- YOUR TASK -
In the discussion of religion and science below, what is the grandmother reported to have said about life? Give the answer in one sentence, please.
━━━━━ DOCUMENT TEXT ━━━━━
Doubt can be scary (I guess) but is "comfort" a good enough reason to believe in something? To me this amounts to "believing in something because it makes you feel good" and is akin to hedonism. Life is full of suffering and doubt and one can either learn to relish it as it actually is "warts and all" or one can delude oneself.

What religion offers is a wider world than science alone can provide. Most of us live in a world of rich, vivid imagination and emotions, etc. These aspects of every human's life have little to do with reason. It's an interesting thought exercise to ask oneself why they take comfort in science. The "cold hard knife of reason" is not there to offer anyone any comfort at all. What is it that gives a person their sense of wholeness and well-being? Can anyone live a productive life in the complete absence of these things?

Knowing about religion and religious stories will enrich anyone's life and should be an integral part of anyone's cultural education. The same could be said for reading fiction, or simply imagining fantastical worlds. My grandmother used to say life is more fun if you have an imagination. That being said I know what is real and what is imagination. I would much rather face an ugly truth than chase a beautiful lie.

I agree with you entirely that stopping one's quest for truth is not the most enlightened way to live one's life. I suggest that this quest can include much more than just the quest for new (cold and impersonal) factual information through science.
━━━━━ GIVEN RECORDS ━━━━━
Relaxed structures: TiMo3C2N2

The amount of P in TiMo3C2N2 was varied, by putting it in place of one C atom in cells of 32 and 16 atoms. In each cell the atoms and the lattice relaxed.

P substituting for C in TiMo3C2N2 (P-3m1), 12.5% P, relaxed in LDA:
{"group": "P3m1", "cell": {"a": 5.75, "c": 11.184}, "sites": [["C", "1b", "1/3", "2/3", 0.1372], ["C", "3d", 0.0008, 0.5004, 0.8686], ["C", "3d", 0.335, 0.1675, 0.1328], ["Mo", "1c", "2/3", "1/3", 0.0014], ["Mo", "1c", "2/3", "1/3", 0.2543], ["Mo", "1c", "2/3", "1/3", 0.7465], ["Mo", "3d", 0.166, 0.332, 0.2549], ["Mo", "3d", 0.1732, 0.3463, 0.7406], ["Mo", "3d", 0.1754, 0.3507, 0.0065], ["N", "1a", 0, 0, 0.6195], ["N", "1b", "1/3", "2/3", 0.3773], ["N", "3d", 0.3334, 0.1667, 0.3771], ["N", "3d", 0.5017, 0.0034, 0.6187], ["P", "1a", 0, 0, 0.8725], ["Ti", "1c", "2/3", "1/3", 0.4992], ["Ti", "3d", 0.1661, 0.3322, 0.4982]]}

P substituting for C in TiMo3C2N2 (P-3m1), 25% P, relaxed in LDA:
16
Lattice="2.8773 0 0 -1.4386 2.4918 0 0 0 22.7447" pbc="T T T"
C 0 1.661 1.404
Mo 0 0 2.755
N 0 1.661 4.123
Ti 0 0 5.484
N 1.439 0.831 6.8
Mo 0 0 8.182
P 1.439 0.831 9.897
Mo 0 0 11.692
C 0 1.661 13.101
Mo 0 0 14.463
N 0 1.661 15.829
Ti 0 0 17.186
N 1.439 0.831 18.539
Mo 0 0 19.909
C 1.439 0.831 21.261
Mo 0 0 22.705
━━━━━
━━━━━ GIVEN RECORDS ━━━━━
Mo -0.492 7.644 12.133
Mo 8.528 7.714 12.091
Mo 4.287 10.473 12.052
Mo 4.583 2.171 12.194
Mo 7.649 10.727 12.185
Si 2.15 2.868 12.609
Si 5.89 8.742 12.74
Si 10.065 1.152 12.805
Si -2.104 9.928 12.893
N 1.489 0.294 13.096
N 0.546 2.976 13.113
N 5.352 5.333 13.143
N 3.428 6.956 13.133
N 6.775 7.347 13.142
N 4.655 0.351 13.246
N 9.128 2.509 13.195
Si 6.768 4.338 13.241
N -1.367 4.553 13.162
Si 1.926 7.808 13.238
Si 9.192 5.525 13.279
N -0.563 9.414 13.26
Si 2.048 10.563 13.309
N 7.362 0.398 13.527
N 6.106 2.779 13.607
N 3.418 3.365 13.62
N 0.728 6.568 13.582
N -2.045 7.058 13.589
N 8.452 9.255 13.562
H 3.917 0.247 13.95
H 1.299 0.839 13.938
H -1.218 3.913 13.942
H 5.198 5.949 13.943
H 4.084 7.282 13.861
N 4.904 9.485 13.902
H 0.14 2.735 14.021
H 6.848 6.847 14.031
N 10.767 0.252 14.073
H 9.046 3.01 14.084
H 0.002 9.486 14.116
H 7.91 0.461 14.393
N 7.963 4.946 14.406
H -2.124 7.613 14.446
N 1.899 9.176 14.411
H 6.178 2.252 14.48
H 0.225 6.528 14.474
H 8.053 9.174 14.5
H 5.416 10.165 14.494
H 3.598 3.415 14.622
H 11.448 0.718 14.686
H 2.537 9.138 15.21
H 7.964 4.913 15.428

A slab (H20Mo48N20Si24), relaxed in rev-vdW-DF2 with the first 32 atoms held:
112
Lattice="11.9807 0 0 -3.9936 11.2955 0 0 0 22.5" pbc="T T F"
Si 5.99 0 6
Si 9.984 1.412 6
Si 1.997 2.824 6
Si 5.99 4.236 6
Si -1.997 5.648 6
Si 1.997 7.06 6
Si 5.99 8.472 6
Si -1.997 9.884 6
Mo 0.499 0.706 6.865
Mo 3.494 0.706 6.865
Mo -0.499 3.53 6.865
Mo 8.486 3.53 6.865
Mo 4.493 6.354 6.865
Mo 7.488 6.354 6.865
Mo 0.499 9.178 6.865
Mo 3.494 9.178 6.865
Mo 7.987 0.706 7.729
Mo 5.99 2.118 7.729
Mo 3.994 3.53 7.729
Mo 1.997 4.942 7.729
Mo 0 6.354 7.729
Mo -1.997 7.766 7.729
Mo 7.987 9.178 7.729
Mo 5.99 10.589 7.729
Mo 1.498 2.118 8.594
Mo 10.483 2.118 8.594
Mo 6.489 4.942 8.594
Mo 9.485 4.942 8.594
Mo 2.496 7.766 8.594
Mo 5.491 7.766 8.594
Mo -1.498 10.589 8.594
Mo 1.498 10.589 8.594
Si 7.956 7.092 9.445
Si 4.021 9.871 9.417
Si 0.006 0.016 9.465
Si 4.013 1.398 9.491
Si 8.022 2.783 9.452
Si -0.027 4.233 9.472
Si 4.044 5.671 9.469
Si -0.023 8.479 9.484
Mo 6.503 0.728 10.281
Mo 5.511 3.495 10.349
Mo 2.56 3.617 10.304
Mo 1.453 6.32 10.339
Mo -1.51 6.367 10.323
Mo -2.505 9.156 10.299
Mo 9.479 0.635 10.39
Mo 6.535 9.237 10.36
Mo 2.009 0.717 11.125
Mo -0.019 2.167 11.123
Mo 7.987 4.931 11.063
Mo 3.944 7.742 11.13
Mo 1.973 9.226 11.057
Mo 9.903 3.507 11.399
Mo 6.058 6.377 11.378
━━━━━
━━━━━ GIVEN RECORDS ━━━━━
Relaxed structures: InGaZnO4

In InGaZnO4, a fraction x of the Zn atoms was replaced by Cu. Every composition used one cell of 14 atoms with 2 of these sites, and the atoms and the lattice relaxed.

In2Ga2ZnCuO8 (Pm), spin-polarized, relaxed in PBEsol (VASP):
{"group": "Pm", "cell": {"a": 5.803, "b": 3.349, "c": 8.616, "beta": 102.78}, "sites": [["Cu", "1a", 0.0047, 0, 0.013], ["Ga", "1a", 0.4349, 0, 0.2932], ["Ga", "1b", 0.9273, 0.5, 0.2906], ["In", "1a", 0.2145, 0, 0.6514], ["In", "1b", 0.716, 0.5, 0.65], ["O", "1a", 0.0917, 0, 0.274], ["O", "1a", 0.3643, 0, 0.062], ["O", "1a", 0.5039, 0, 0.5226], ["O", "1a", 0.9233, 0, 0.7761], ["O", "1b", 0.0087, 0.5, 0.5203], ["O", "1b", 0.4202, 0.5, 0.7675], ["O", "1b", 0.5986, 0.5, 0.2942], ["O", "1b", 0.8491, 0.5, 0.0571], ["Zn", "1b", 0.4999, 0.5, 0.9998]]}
━━━━━
- TASK ANSWER -
She used to say life is more fun if you have an imagination.